Tiananmen Revisited
In the early hours of 4 June 1989, soldiers from the People’s Liberation Army opened fire on a pro-democracy protest in Tiananmen Square, killing untold hundreds of people. Twenty five years on, the event has been commemorated around the world, but how does China remembers this defining moment in the country’s history?
We will be joined by a panel including the award-winning journalist Louisa Lim, whose book The People’s Republic of Amnesia charts how events unfolded that night, revealing previously unknown details.
Whilst looking back, we will also trace the effect the crackdown had on society then and the impact it continues to have today. We will explore how the events of twenty five years ago have shaped national identity in China.
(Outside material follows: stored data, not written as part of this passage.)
Simulation summary

Q: What does mBEEF give for In2NiSc3 (P4/mmm)?
A: The calculated energy gap is 0.00 eV.

Task: estimate the r2SCAN result for a neutral vanadium vacancy (Vac_{V}) in F5H2K2OV (C2/c) (44-atom cell, from the pure elements) (remark: doubtful: two programs disagree under PBEsol).
Answer: energy of formation 6.54 eV

Task: estimate the HSE06 result for neutral interstitial Ge (Ge_{i}) in Ge2MgSrZn2 (P-3m1) (24-atom cell, from the pure elements) (remark: doubtful: it includes the strain energy of another functional's geometry).
Answer: energy of formation 2.68 eV

Task: estimate the GLLB-SC result for GePd3Si2Zr3 (Imm2) (remark: doubtful).
Answer: conduction-band effective mass 0.57 mₑ

Task: estimate the SevenNet-0 (machine-learned potential) result for the (100) surface of LaNi2SnP (P4/nmm) (4.3 Å film).
Answer: surface formation energy 0.83 J/m^2

Task: estimate the PBEsol result for As3BaGe7P9 (P1).
Answer: E_f -0.17 eV per atom

Q: What does PBEsol give for the (11-20) face of AuInPd (R-3m) (8.8 Å film)?
A: The density of states N(E) averaged over approximately EF ± 0.2 eV is 0.346 states/eV per atom.

Task: estimate the HSE06 result for a neutral Se vacancy (V_{Se}) (site 5 of 5) in MgSe5Te2Zn6 (R3m) (42-atom cell).
Answer: calculated largest Eg near the Fermi energy 1.194 eV and calculated electronic gap between occupied and empty levels 1.194 eV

Chaired by Paul French, an author and a widely published analyst and commentator on Asia, Asian politics and current affairs. He is author of North Korea: State of Paranoia and the international bestseller Midnight in Peking.
The panel:
Louisa Lim as an award-winning journalist who has reported from China for a decade, most recently for National Public Radio. Previously she was the BBC’s Beijing correspondent. She is author of The People’s Republic of Amnesia: Tiananmen Revisited.
James Miles is the outgoing Beijing bureau chief of The Economist, a position he took up in 2001. He will begin a new appointment in August as The Economist‘s China Editor, based in London. He is the author of The Legacy of Tiananmen: China in Disarray.
Xiaolu Guo is a Chinese novelist and filmmaker. She studied film at the Beijing Film Academy and published six books in China before she moved to London in 2002. She is author of Village of Stone, A Concise Chinese-English Dictionary for Lovers, 20 Fragments of a Ravenous Youth and most recently I Am China.